Tuxedo Lake and environs, Tuxedo Park, New York. County/parish: Orange.

Added to the National Register of Historic Places March 13, 1980. NRIS 80002740.

204 contributing buildings.

From Wikipedia:

Tuxedo Park, New York

Tuxedo Park is a village in Orange County, New York, United States. Its population was 645 at the 2020 census. It is part of the Kiryas Joel–Poughkeepsie–Newburgh metropolitan area as well as the larger New York metropolitan area. Its name is derived from an indigenous Lenape word ptukwsiit (Munsee dialect) or tùkwsit (Unami dialect), meaning "round foot" or Wolf Clan. While there exists an alternate theory regarding the Munsee word p'tuxseepu, which is said to mean 'crooked water' or 'crooked river', the Unami name for this location survives to this day: tùkwsitu, "place of the Wolf-Clan People".

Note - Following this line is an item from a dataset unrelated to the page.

["N", 0.6622, 0.6629, 0.0123], ["N", 0.8249, 0.9949, 0.013], ["N", 0.6615, 0.1589, 0.0147], ["N", 0.8298, 0.4995, 0.0155], ["N", 0.9956, 0.8304, 0.0121], ["N", 0.9963, 0.3313, 0.0124], ["Ga", 0.1693, 0.6699, 0.0537], ["Ga", 0.3332, 0.9987, 0.054], ["Ga", 0.164, 0.1659, 0.0537], ["Ga", 0.3336, 0.5002, 0.0524], ["Ga", 0.4984, 0.8325, 0.0526], ["Ga", 0.4998, 0.3346, 0.0547], ["Ga", 0.6659, 0.6661, 0.053], ["Ga", 0.8323, 0.9986, 0.0531], ["Ga", 0.6658, 0.1644, 0.0543], ["Ga", 0.8321, 0.5009, 0.0553], ["Ga", 1.0, 0.8333, 0.0527], ["Ga", 0.9999, 0.3311, 0.0541], ["N", 0.0, 0.5, 0.0668], ["N", 0.1667, 0.8333, 0.0668], ["N", 0.0, 0.0, 0.0668], ["N", 0.1667, 0.3333, 0.0668], ["N", 0.3333, 0.6667, 0.0668], ["N", 0.3333, 0.1667, 0.0668], ["N", 0.5, 0.5, 0.0668], ["N", 0.6667, 0.8333, 0.0668], ["N", 0.5, 0.0, 0.0668], ["N", 0.6667, 0.3333, 0.0668], ["N", 0.8333, 0.6667, 0.0668], ["N", 0.8333, 0.1667, 0.0668], ["Ga", 0.0, 0.5, 0.1072], ["Ga", 0.1667, 0.8333, 0.1072], ["Ga", 0.0, 0.0, 0.1072], ["Ga", 0.1667, 0.3333, 0.1072], ["Ga", 0.3333, 0.6667, 0.1072], ["Ga", 0.3333, 0.1667, 0.1072], ["Ga", 0.5, 0.5, 0.1072], ["Ga", 0.6667, 0.8333, 0.1072], ["Ga", 0.5, 0.0, 0.1072], ["Ga", 0.6667, 0.3333, 0.1072], ["Ga", 0.8333, 0.6667, 0.1072], ["Ga", 0.8333, 0.1667, 0.1072], ["N", 0.1667, 0.6667, 0.1204], ["N", 0.3333, 1.0, 0.1204], ["N", 0.1667, 0.1667, 0.1204], ["N", 0.3333, 0.5, 0.1204], ["N", 0.5, 0.8333, 0.1204], ["N", 0.5, 0.3333, 0.1204], ["N", 0.6667, 0.6667, 0.1204], ["N", 0.8333, 1.0, 0.1204], ["N", 0.6667, 0.1667, 0.1204], ["N", 0.8333, 0.5, 0.1204], ["N", 0.0, 0.8333, 0.1204], ["N", 1.0, 0.3333, 0.1204], ["Ga", 0.1667, 0.6667, 0.1608], ["Ga", 0.3333, 1.0, 0.1608], ["Ga", 0.1667, 0.1667, 0.1608], ["Ga", 0.3333, 0.5, 0.1608], ["Ga", 0.5, 0.8333, 0.1608], ["Ga", 0.5, 0.3333, 0.1608], ["Ga", 0.6667, 0.6667, 0.1608], ["Ga", 0.8333, 1.0, 0.1608], ["Ga", 0.6667, 0.1667, 0.1608], ["Ga", 0.8333, 0.5, 0.1608], ["Ga", 0.0, 0.8333, 0.1608], ["Ga", 1.0, 0.3333, 0.1608], ["N", 0.0, 0.5, 0.174], ["N", 0.1667, 0.8333, 0.174], ["N", 0.0, 0.0, 0.174], ["N", 0.1667, 0.3333, 0.174], ["N", 0.3333, 0.6667, 0.174], ["N", 0.3333, 0.1667, 0.174], ["N", 0.5, 0.5, 0.174], ["N", 0.6667, 0.8333, 0.174], ["N", 0.5, 0.0, 0.174], ["N", 0.6667, 0.3333, 0.174], ["N", 0.8333, 0.6667, 0.174], ["N", 0.8333, 0.1667, 0.174], ["Ga", 0.0, 0.5, 0.2144], ["Ga", 0.1667, 0.8333, 0.2144], ["Ga", 0.0, 0.0, 0.2144], ["Ga", 0.1667, 0.3333, 0.2144], ["Ga", 0.3333, 0.6667, 0.2144], ["Ga", 0.3333, 0.1667, 0.2144], ["Ga", 0.5, 0.5, 0.2144], ["Ga", 0.6667, 0.8333, 0.2144], ["Ga", 0.5, 0.0, 0.2144], ["Ga", 0.6667, 0.3333, 0.2144], ["Ga", 0.8333, 0.6667, 0.2144], ["Ga", 0.8333, 0.1667, 0.2144], ["N", 0.1667, 0.6667, 0.2276], ["N", 0.3333, 1.0, 0.2276], ["N", 0.1667, 0.1667, 0.2276], ["N", 0.3333, 0.5, 0.2276], ["N", 0.5, 0.8333, 0.2276], ["N", 0.5, 0.3333, 0.2276], ["N", 0.6667, 0.6667, 0.2276], ["N", 0.8333, 1.0, 0.2276], ["N", 0.6667, 0.1667, 0.2276], ["N", 0.8333, 0.5, 0.2276], ["N", 0.0, 0.8333, 0.2276], ["N", 1.0, 0.3333, 0.2276], ["H", 0.3333, 1.0, 0.2486], ["H", 0.1667, 0.1667, 0.2486], ["H", 0.3333, 0.5, 0.2486], ["H", 0.5, 0.8333, 0.2486], ["H", 0.6667, 0.6667, 0.2486], ["H", 0.6667, 0.1667, 0.2486], ["H", 0.8333, 0.5, 0.2486], ["H", 0.0, 0.8333, 0.2486], ["H", 1.0, 0.3333, 0.2486], ["O", 0.2766, 0.6368, 0.9601], ["O", 0.5908, 0.7535, 0.8337], ["Sr", 0.0882, 0.7338, 0.7968], ["Hf", 0.8142, 0.8224, 0.6396], ["O", 0.4698, 0.4541, 0.8534], ["O", 0.3475, 0.6692, 0.7755], ["Sr", 0.1753, 0.4263, 0.7765], ["Sr", 0.309, 0.2789, 0.6965], ["Hf", 0.7874, 0.4079, 0.8028], ["Hf", 0.3605, 0.5143, 0.6331], ["Hf", 0.6717, 0.4592, 0.9398], ["O", 0.5212, 0.2433, 0.9259], ["Sr", 0.9779, 0.2853, 0.8325], ["O", 0.364, 0.1813, 0.6177], ["O", 0.2387, 0.4983, 0.8323], ["O", 0.3316, 0.1781, 0.9677], ["O", 0.8322, 0.8905, 0.9083], ["O", 0.8249, 0.6039, 0.7988], ["O", 0.1626, 0.3286, 0.9599], ["O", 0.6956, 0.3287, 0.9681], ["O", 0.3605, 0.4048, 0.9058], ["Hf", 0.6747, 0.1848, 0.9377], ["O", 0.2134, 0.234, 0.8558], ["O", 0.2027, 0.2248, 0.7994], ["Hf", 0.6759, 0.0208, 0.6401], ["Hf", 0.7183, 0.5571, 0.6928], ["Hf", 0.7738, 0.798, 0.7373], ["O", 0.6324, 0.8177, 0.9612], ["O", 0.974, 0.1813, 0.7691], ["O", 0.5448, 0.002, 0.7543], ["O", 0.5072, 0.4926, 0.616], ["O", 0.5373, 0.8565, 0.6653], ["O", 0.5026, 0.4629, 0.9599], ["Hf", 0.4012, 0.3418, 0.8195], ["Sr", 0.0776, 0.4827, 0.9292], ["Hf", 0.3766, 0.8131, 0.7494], ["O", 0.1818, 0.3542, 0.6196], ["O", 0.8294, 0.9956, 0.6621], ["O", 0.0874, 0.8622, 0.842], ["Sr", 0.5594, 0.1302, 0.7053], ["Sr", 0.0198, 0.1096, 0.8886], ["Hf", 0.5223, 0.7155, 0.6921], ["O", 0.4273, 0.4992, 0.7944], ["O", 0.8038, 0.3702, 0.9206], ["O", 0.9891, 0.4663, 0.7952], ["O", 0.8164, 0.1529, 0.9618], ["O", 0.8063, 0.16, 0.7228], ["O", 0.8252, 0.6727, 0.6162], ["Sr", 0.1069, 0.8281, 0.706], ["Sr", 0.5158, 0.4273, 0.7561], ["O", 0.5196, 0.0187, 0.6174], ["O", 0.1107, 0.668, 0.6701], ["Sr", 0.6115, 0.6851, 0.8816], ["O", 0.6674, 0.6764, 0.6696], ["O", 0.5707, 0.3688, 0.705], ["O", 0.9509, 0.0413, 0.8393], ["O", 0.1414, 0.8196, 0.6182], ["Sr", 0.2402, 0.7937, 0.869], ["Sr", 0.9737, 0.7898, 0.9286], ["O", 0.3584, 0.9621, 0.9048], ["Hf", 0.898, 0.0753, 0.6997], ["O", 0.2139, 0.8322, 0.7513], ["O", 0.716, 0.5658, 0.9054], ["O", 0.316, 0.0519, 0.6836], ["Sr", 0.4931, 0.0674, 0.8065], ["Sr", 0.8091, 0.8113, 0.8142], ["Hf", 0.2754, 0.447, 0.8721], ["O", 0.9663, 0.9714, 0.6154], ["O", 0.5579, 0.3272, 0.7979], ["O", 0.8167, 0.6228, 0.9622], ["O", 0.5906, 0.6273, 0.7252], ["Sr", 0.8586, 0.5026, 0.8791], ["Sr", 0.9811, 0.3396, 0.6498], ["Sr", 0.5914, 0.2906, 0.6378], ["O", 0.3419, 0.6663, 0.6169], ["O", 0.3678, 0.6483, 0.8849], ["O", 0.8007, 0.5002, 0.6634], ["Hf", 0.3111, 0.3105, 0.9419], ["O", 0.9574, 0.9774, 0.9614], ["O", 0.6722, 0.8497, 0.6163], ["O", 0.8543, 0.6783, 0.7221], ["O", 0.9732, 0.9847, 0.728], ["O", 0.7474, 0.8924, 0.7703], ["O", 0.2678, 0.2535, 0.7441], ["O", 0.9648, 0.8168, 0.6634], ["O", 0.3531, 0.8166, 0.8209], ["Hf", 0.3291, 0.0365, 0.9395], ["O", 0.3781, 0.5248, 0.6737], ["O", 0.6938, 0.1732, 0.6646], ["O", 0.9751, 0.5028, 0.617], ["O", 0.0602, 0.9507, 0.7896], ["O", 0.6771, 0.0281, 0.9174], ["Hf", 0.408, 0.6694, 0.8164], ["O", 0.221, 0.1225, 0.9187], ["Sr", 0.4357, 0.8042, 0.9292], ["Hf", 0.7914, 0.9665, 0.9418], ["Hf", 0.1322, 0.0503, 0.8291], ["O", 0.3817, 0.7448, 0.7129], ["O", 0.0725, 0.2198, 0.6839], ["Hf", 0.1016, 0.1082, 0.764], ["Sr", 0.1625, 0.049, 0.644], ["O", 0.7376, 0.1995, 0.7892], ["O", 0.0625, 0.6582, 0.9021], ["O", 0.3521, 0.1337, 0.8317], ["O", 0.8271, 0.1723, 0.6159], ["O", 0.182, 0.8702, 0.9603], ["O", 0.7918, 0.3517, 0.8402], ["Hf", 0.7618, 0.0851, 0.7614], ["Hf", 0.9798, 0.6549, 0.6419], ["O", 0.7081, 0.8845, 0.7111], ["Sr", 0.3264, 0.8414, 0.649], ["Sr", 0.4082, 0.223, 0.8812], ["O", 0.0748, 0.3566, 0.884], ["O", 0.4924, 0.0241, 0.9609]]}, "structure_after_r2scan": {"lattice_angstrom": [[9.567, 5.524, 0.0], [-9.567, 5.524, 0.0], [0.0, 0.0, 48.463]], "sites_fractional": [["Ga", 0.0043, 0.5028, 0.5798], ["Ga", 0.1656, 0.8346, 0.5804], ["Ga", 0.9976, 0.9985, 0.5784], ["Ga", 0.1693, 0.3351, 0.5809], ["Ga", 0.3363, 0.6718, 0.5788], ["Ga", 0.3372, 0.1686, 0.5812], ["Ga", 0.5065, 0.5031, 0.5783], ["Ga", 0.6685, 0.8374, 0.5786], ["Ga", 0.5019, 0.0036, 0.5801], ["Ga", 0.6709, 0.3362, 0.569], ["Ga", 0.8357, 0.6718, 0.5784], ["Ga", 0.8394, 0.1694, 0.5786], ["N", 0.1689, 0.6694, 0.566], ["N", 0.3347, 0.0012, 0.5666], ["N", 0.1691, 0.1688,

Tuxedo Park is a gated village in the southern part of the town of Tuxedo, near New York Route 17 and the New York State Thruway.

The evening dress for men now popularly known as a tuxedo takes its name from Tuxedo Park. It was brought there by James Brown Potter, who was introduced to the garment, which is called a dinner jacket in England, by the Prince of Wales (later Edward VII).